Speaker
Description
Many time series observed in nature exhibit irregular and seemingly unpredictable fluctuations. Determining whether such behavior originates from chaotic dynamics or from intrinsic stochastic fluctuations is a longstanding challenge in nonlinear science and time-series analysis. Although a variety of methods have been developed for this purpose, reliable discrimination remains difficult because stochastic processes can often mimic characteristic signatures of chaos. In this talk, I will present a learning-based framework for distinguishing chaotic dynamics from stochastic processes using time-series data.
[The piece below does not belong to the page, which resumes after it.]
["Ga", 0.4999, 0.333, 0.0535], ["Ga", 0.6677, 0.6676, 0.0533], ["Ga", 0.8335, 0.9997, 0.0532], ["Ga", 0.6665, 0.1666, 0.0537], ["Ga", 0.8338, 0.5018, 0.0532], ["Ga", 0.0002, 0.8335, 0.0529], ["Ga", 0.0, 0.3338, 0.0535], ["N", 0.0, 0.5, 0.0667], ["N", 0.1667, 0.8333, 0.0667], ["N", 0.0, 0.0, 0.0667], ["N", 0.1667, 0.3333, 0.0667], ["N", 0.3333, 0.6667, 0.0667], ["N", 0.3333, 0.1667, 0.0667], ["N", 0.5, 0.5, 0.0667], ["N", 0.6667, 0.8333, 0.0667], ["N", 0.5, 0.0, 0.0667], ["N", 0.6667, 0.3333, 0.0667], ["N", 0.8333, 0.6667, 0.0667], ["N", 0.8333, 0.1667, 0.0667], ["Ga", 0.0, 0.5, 0.107], ["Ga", 0.1667, 0.8333, 0.107], ["Ga", 0.0, 0.0, 0.107], ["Ga", 0.1667, 0.3333, 0.107], ["Ga", 0.3333, 0.6667, 0.107], ["Ga", 0.3333, 0.1667, 0.107], ["Ga", 0.5, 0.5, 0.107], ["Ga", 0.6667, 0.8333, 0.107], ["Ga", 0.5, 0.0, 0.107], ["Ga", 0.6667, 0.3333, 0.107], ["Ga", 0.8333, 0.6667, 0.107], ["Ga", 0.8333, 0.1667, 0.107], ["N", 0.1667, 0.6667, 0.1201], ["N", 0.3333, 1.0, 0.1201], ["N", 0.1667, 0.1667, 0.1201], ["N", 0.3333, 0.5, 0.1201], ["N", 0.5, 0.8333, 0.1201], ["N", 0.5, 0.3333, 0.1201], ["N", 0.6667, 0.6667, 0.1201], ["N", 0.8333, 1.0, 0.1201], ["N", 0.6667, 0.1667, 0.1201], ["N", 0.8333, 0.5, 0.1201], ["N", 0.0, 0.8333, 0.1201], ["N", 1.0, 0.3333, 0.1201], ["Ga", 0.1667, 0.6667, 0.1604], ["Ga", 0.3333, 1.0, 0.1604], ["Ga", 0.1667, 0.1667, 0.1604], ["Ga", 0.3333, 0.5, 0.1604], ["Ga", 0.5, 0.8333, 0.1604], ["Ga", 0.5, 0.3333, 0.1604], ["Ga", 0.6667, 0.6667, 0.1604], ["Ga", 0.8333, 1.0, 0.1604], ["Ga", 0.6667, 0.1667, 0.1604], ["Ga", 0.8333, 0.5, 0.1604], ["Ga", 0.0, 0.8333, 0.1604], ["Ga", 1.0, 0.3333, 0.1604], ["N", 0.0, 0.5, 0.1736], ["N", 0.1667, 0.8333, 0.1736], ["N", 0.0, 0.0, 0.1736], ["N", 0.1667, 0.3333, 0.1736], ["N", 0.3333, 0.6667, 0.1736], ["N", 0.3333, 0.1667, 0.1736], ["N", 0.5, 0.5, 0.1736], ["N", 0.6667, 0.8333, 0.1736], ["N", 0.5, 0.0, 0.1736], ["N", 0.6667, 0.3333, 0.1736], ["N", 0.8333, 0.6667, 0.1736], ["N", 0.8333, 0.1667, 0.1736], ["Ga", 0.0, 0.5, 0.2139], ["Ga", 0.1667, 0.8333, 0.2139], ["Ga", 0.0, 0.0, 0.2139], ["Ga", 0.1667, 0.3333, 0.2139], ["Ga", 0.3333, 0.6667, 0.2139], ["Ga", 0.3333, 0.1667, 0.2139], ["Ga", 0.5, 0.5, 0.2139], ["Ga", 0.6667, 0.8333, 0.2139], ["Ga", 0.5, 0.0, 0.2139], ["Ga", 0.6667, 0.3333, 0.2139], ["Ga", 0.8333, 0.6667, 0.2139], ["Ga", 0.8333, 0.1667, 0.2139], ["N", 0.1667, 0.6667, 0.2271], ["N", 0.3333, 1.0, 0.2271], ["N", 0.1667, 0.1667, 0.2271], ["N", 0.3333, 0.5, 0.2271], ["N", 0.5, 0.8333, 0.2271], ["N", 0.5, 0.3333, 0.2271], ["N", 0.6667, 0.6667, 0.2271], ["N", 0.8333, 1.0, 0.2271], ["N", 0.6667, 0.1667, 0.2271], ["N", 0.8333, 0.5, 0.2271], ["N", 0.0, 0.8333, 0.2271], ["N", 1.0, 0.3333, 0.2271], ["H", 0.3333, 1.0, 0.2481], ["H", 0.1667, 0.1667, 0.2481], ["H", 0.3333, 0.5, 0.2481], ["H", 0.5, 0.8333, 0.2481], ["H", 0.6667, 0.6667, 0.2481], ["H", 0.6667, 0.1667, 0.2481], ["H", 0.8333, 0.5, 0.2481], ["H", 0.0, 0.8333, 0.2481], ["H", 1.0, 0.3333, 0.2481], ["O", 0.3086, 0.7592, 0.7177], ["O", 0.7836, 0.7847, 0.7145], ["O", 0.9781, 0.777, 0.6609], ["N", 0.1772, 0.8559, 0.9596], ["Zn", 0.1337, 0.9132, 0.8031], ["O", 0.5198, 0.5049, 0.9626], ["Zn", 0.133, 0.4877, 0.7866], ["O", 0.6816, 0.3326, 0.963], ["O", 0.8397, 0.1219, 0.819], ["O", 0.8468, 0.9644, 0.6614], ["O", 0.6768, 0.3331, 0.6147], ["Zn", 0.8434, 0.8545, 0.9453], ["Zn", 0.7069, 0.3601, 0.7744], ["N", 0.6243, 0.4587, 0.7149], ["N", 0.0899, 0.2991, 0.7881], ["Zn", 0.2489, 0.7943, 0.7533], ["O", 0.4382, 0.8845, 0.7725], ["Zn", 0.3656, 0.5434, 0.887], ["Zn", 0.4575, 0.9046, 0.6918], ["Zn", 0.1588, 0.4144, 0.686], ["N", 0.5226, 0.0056, 0.9595], ["O", 0.5403, 0.0067, 0.8479], ["N", 0.8379, 0.1537, 0.6197], ["Zn", 0.9605, 0.6622, 0.7778], ["Zn", 0.7746, 0.0604, 0.8799], ["Zn", 0.324, 0.4799, 0.8269], ["O", 0.0122, 0.5183, 0.9624], ["Zn", 0.3653, 0.2608, 0.7908], ["Zn", 0.057, 0.2102, 0.823], ["Zn", 0.8613, 0.6244, 0.8952], ["O", 0.1234, 0.8654, 0.7628], ["O", 0.4697, 0.4791, 0.6157], ["Zn", 0.8962, 0.194, 0.7732], ["Zn", 0.1683, 0.0408, 0.7471], ["O", 0.1587, 0.3257, 0.9626], ["O", 0.0699, 0.1353, 0.8564], ["Zn", 0.4759, 0.071, 0.7833], ["Zn", 0.3395, 0.8256, 0.6354], ["Zn", 0.1678, 0.8842, 0.8919], ["O", 0.696, 0.6058, 0.8442], ["Zn", 0.0083, 0.6921, 0.9521], ["Zn", 0.8645, 0.9562, 0.7362], ["Zn", 0.1032, 0.1182, 0.6933], ["O", 0.1513, 0.3125, 0.6186], ["N", 0.0465, 0.0976, 0.7288], ["N", 0.5, 0.3128, 0.6577], ["N", 0.6188, 0.7643, 0.8099], ["Zn", 0.5313, 0.4184, 0.8488], ["N", 0.2692, 0.6137, 0.8149], ["Zn", 0.5096, 0.1746, 0.633], ["O", 0.9986, 0.2318, 0.6739], ["Zn", 0.1604, 0.2803, 0.7498], ["N", 0.6543, 0.8338, 0.9585], ["O", 0.3405, 0.1758, 0.6128], ["Zn", 0.3344, 0.8436, 0.9468], ["Zn", 0.4872, 0.6522, 0.9476], ["Zn", 0.1678, 0.491, 0.9438], ["Zn", 0.9946, 0.6596, 0.6322], ["N", 0.3108, 0.2349, 0.7537], ["Zn", 0.6592, 0.9762, 0.6321], ["Ta", 0.1604, 0.673, 0.8376], ["O", 0.7808, 0.3001, 0.6736], ["O", 0.8171, 0.6411, 0.6151], ["Ta", 0.9788, 0.1202, 0.6399], ["O", 0.3436, 0.4995, 0.9239], ["Zn", 0.3394, 0.6075, 0.73], ["Zn", 0.6265, 0.7418, 0.8518], ["N", 0.4647, 0.7245, 0.8716], ["O", 0.4576, 0.4305, 0.8108], ["Zn", 0.642, 0.5988, 0.8016], ["Zn", 0.5954, 0.886, 0.7474], ["Zn", 0.9003, 0.7279, 0.8407], ["O", 0.2922, 0.8865, 0.6698], ["Zn", 0.9557, 0.383, 0.8857], ["Zn", 0.8044, 0.1495, 0.6883], ["O", 0.3337, 0.4, 0.8618], ["O", 0.3268, 0.6688, 0.9619], ["Zn", 0.0009, 0.1785, 0.9396], ["Zn", 0.2963, 0.2172, 0.8804], ["Zn", 0.643, 0.483, 0.6324], ["Zn", 0.754, 0.4198, 0.6964], ["N", 0.8725, 0.0181, 0.9128], ["O", 0.3119, 0.8489, 0.9064], ["Ta", 0.7952, 0.937, 0.8068], ["Zn", 0.5266, 0.4733, 0.6833], ["O", 0.8206, 0.1553, 0.9613], ["Zn", 0.6795, 0.8264, 0.6848], ["Zn", 0.1558, 0.7023, 0.6888], ["Zn", 0.166, 0.9472, 0.6509], ["Ta", 0.334, 0.2961, 0.6427], ["N", 0.7789, 0.9847, 0.7687], ["Zn", 0.8206, 0.795, 0.6375], ["O", 0.3217, 0.0716, 0.8071], ["N", 0.1677, 0.1244, 0.6576], ["Zn", 0.6499, 0.3098, 0.8868], ["Zn", 0.6856, 0.5016, 0.9448], ["Zn", 0.5037, 0.6652, 0.6363], ["O", 0.9596, 0.5909, 0.7065], ["Zn", 0.339, 0.3471, 0.9462], ["O", 0.9862, 0.9913, 0.6142], ["Zn", 0.1651, 0.4962, 0.631], ["O", 0.4992, 0.0047, 0.6174], ["Zn", 0.4768, 0.3091, 0.7342], ["O", 0.784, 0.2372, 0.871], ["O", 0.3363, 0.663, 0.6165], ["Zn", 0.8557, 0.3781, 0.94], ["N", 0.3449, 0.1869, 0.959], ["O", 0.6014, 0.9857, 0.9043], ["N", 0.8333, 0.6825, 0.9582], ["O", 0.1641, 0.4385, 0.7262], ["O", 0.2709, 0.8461, 0.8555], ["N", 0.7711, 0.4519, 0.9116], ["O", 0.0631, 0.5384, 0.8634], ["O", 0.0037, 0.3499, 0.9206], ["O", 0.9473, 0.9066, 0.8091], ["Zn", 0.9997, 0.4767, 0.7325], ["Ta", 0.4467, 0.8806, 0.8775], ["Zn", 0.6511, 0.6155, 0.7371], ["O", 0.1493, 0.5585, 0.6662], ["O", 0.9923, 0.494, 0.6162], ["O", 0.623, 0.2309, 0.8067], ["Zn", 0.4464, 0.1217, 0.8384], ["N", 0.1651, 0.0592, 0.9028], ["N", 0.0344, 0.7087, 0.8168], ["O", 0.7996, 0.9245, 0.8571], ["N", 0.4796, 0.2466, 0.8682], ["O", 0.6446, 0.6469, 0.661], ["Ta", 0.9824, 0.9914, 0.8837], ["O", 0.1681, 0.8262, 0.6171], ["Zn", 0.7183, 0.1854, 0.8335], ["Zn", 0.8942, 0.7197, 0.6965], ["O", 0.6681, 0.818, 0.6145], ["Zn", 0.1796, 0.0228, 0.9436], ["O", 0.3328, 0.4328, 0.6688], ["O", 0.5559, 0.1997, 0.7522], ["Zn", 0.6749, 0.1537, 0.7331], ["Zn", 0.4485, 0.7583, 0.7991], ["O", 0.5182, 0.6805, 0.7449], ["O", 0.8417, 0.3134, 0.7516], ["Zn", 0.5022, 0.1688, 0.9521], ["Ta", 0.6756, 0.9986, 0.9416], ["O", 0.0902, 0.601, 0.7637], ["N", 0.9649, 0.7988, 0.8793], ["O", 0.5351, 0.8376, 0.6611], ["N", 0.6483, 0.0016, 0.7102], ["O", 0.7541, 0.5604, 0.7751], ["Zn", 0.8315, 0.3213, 0.6346], ["O", 0.0061, 0.0183, 0.9619]]}, "definitions": "The barrier for holes is the channel's valence edge less the insulator's, and that for electrons is the insulator's conduction edge less the channel's. By our own rule, the glass's valence edge passes over one filled level for every 20 anions, which in oxides usually puts it 0.2 to 0.7 eV under the highest, and with nitrogen can put it further. Its conduction edge passes over up to as many empty levels that are spread over fewer than ten atoms.", "run_times": ["r²SCAN and HSE06 on the channel's crystal (4 atoms): 11 s on 16 vCPUs (Intel Xeon).", "melt, quench and vibrations of the glass with PET-MAD, 6 runs (140 atoms): 3,930 to 4,071 s each on 4 vCPUs (AMD EPYC).", "r²SCAN relaxation of the glass in the DFT code, 6 runs (140 atoms): 336 to 2,081 s each on 16 vCPUs (AMD EPYC, Intel Xeon).", "levels of the glass in the DFT code, once with HSE06 and twice with dielectric-dependent PBE0, 6 runs (140 atoms): 704 to 1,153 s each on 16 vCPUs (AMD EPYC).", "melt and quench of the insulator on the channel with PET-MAD, 10 runs (316 atoms): 930 to 1,971 s each on 16 vCPUs (AMD EPYC, Intel Xeon).", "r²SCAN relaxation of the stack in the DFT code, 10 runs (406 atoms): 478 to 844 s each on 16 vCPUs (AMD EPYC, Intel Xeon)."]}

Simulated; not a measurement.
{"formula": "Nb4Rh5In", "space_group": "P4/mmm", "property": "electric field gradients and quadrupole couplings", "method": {"name": "r²SCAN", "program": "dft", "known_error": "In our tests on 74 crystals, 83 quadrupole couplings of various elements lay typically 10% from the measured ones, and within 25% four times in five, though small ones can be far off."}, "notes": ["The gradients are for atoms at rest. Vzz is the tensor's principal value of largest size. A coupling is the size of eQVzz/h, for the isotope's tabulated quadrupole moment Q (Stone, IAEA, INDC(NDS)-0833, 2021). A site's number counts its element's sites in the structure's order.", "Spin–orbit coupling is left out, which can move the gradients at and beside In. In our tests it moved some heavy elements' by next to nothing, and Bi's in Bi₂Se₃ by over half."], "structure": {"cell": {"a": 2.891, "c": 18.926}, "sites": [["Nb", "2g", 0, 0, 0.1002], ["Nb", "2g", 0, 0, 0.3007], ["Rh", "1c", 0.5, 0.5, 0], ["Rh", "2h", 0.5, 0.5, 0.2006], ["Rh", "2h", 0.5, 0.5, 0.398], ["In", "1b", 0, 0, 0.5]], "relaxed_in": "r²SCAN", "starting_structure": "a calculated one from the Alexandria database"}, "values": {"sites": {"Nb1": {"Vzz_1e21_V_per_m2": -0.69, "asymmetry": 0.0, "isotope": "93Nb", "quadrupole_coupling_size_MHz": 5.36, "highest_NQR_line_MHz": 0.893}, "Nb2": {"Vzz_1e21_V_per_m2": -0.44, "asymmetry": 0.0, "isotope": "93Nb", "quadrupole_coupling_size_MHz": 3.37, "highest_NQR_line_MHz": 0.561}, "Rh1": {"Vzz_1e21_V_per_m2": 2.55, "asymmetry": 0.0}, "Rh2": {"Vzz_1e21_V_per_m2": 2.52, "asymmetry": 0.0}, "Rh3": {"Vzz_1e21_V_per_m2": 4.26, "asymmetry": 0.0}, "In": {"Vzz_1e21_V_per_m2": -3.32, "asymmetry": 0.0, "Vzz_axis": "along c", "isotope": "115In", "quadrupole_coupling_size_MHz": 61.9, "highest_NQR_line_MHz": 10.3}}}, "ground_state": {"method": "r²SCAN", "program": "dft", "energy_above_hull_meV_per_atom": 23, "magnetic_order": "none"}, "notes_on_the_results": {"notes": ["By Löwdin's projections, In's p orbital along the axis of Vzz holds 0.82 electrons, and the two across it 0.71 each on average. These counts move charge from anions to cations, so they compare only between sites with like neighbours, and to about 0.03 electron. In our tests an imbalance of under 0.2 electron followed the gradient poorly.", "At Nb1, Nb2, Rh1, Rh2 and Rh3, a coarser mesh of k-points may change the gradient by up to a quarter, or by 0.04 × 10²¹ V/m² where it is small."]}, "run_times": {"this_property": ["r²SCAN single point with electric field gradients (10 atoms, 2,352 k-points): 20 s on 16 vCPUs (AMD EPYC).", "r²SCAN single point with electric field gradients (10 atoms, 1,156 k-points): 37 s on 4 vCPUs (AMD EPYC).", "r²SCAN single point (10 atoms, 576 k-points): 31 s on 4 vCPUs (AMD EPYC).", "Together these used 9.9 vCPU-minutes."]}}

The proposed approach is motivated by the observation that conventional short-term prediction methods can be misled by stochastic processes with strong temporal correlations, which may exhibit apparent predictability despite the absence of an underlying deterministic rule. To overcome this limitation, we introduce a cross-prediction strategy in which the future change of a variable is predicted from its current value. This prediction task requires not only short-term predictability but also the ability to infer the deterministic structure governing the dynamics, providing a more stringent test for chaos. Implemented using reservoir computing, the framework yields a simple quantitative criterion for distinguishing chaos from noise based on the coefficient of determination between true and predicted future changes. Applications to a wide range of synthetic chaotic and stochastic systems reveal a clear separation between the two classes. We further apply the method to several empirical datasets previously analyzed in the literature and obtain classifications largely consistent with existing evidence. These results demonstrate that the proposed approach provides a simple, robust, and broadly applicable tool for distinguishing chaos from noise from time-series observations.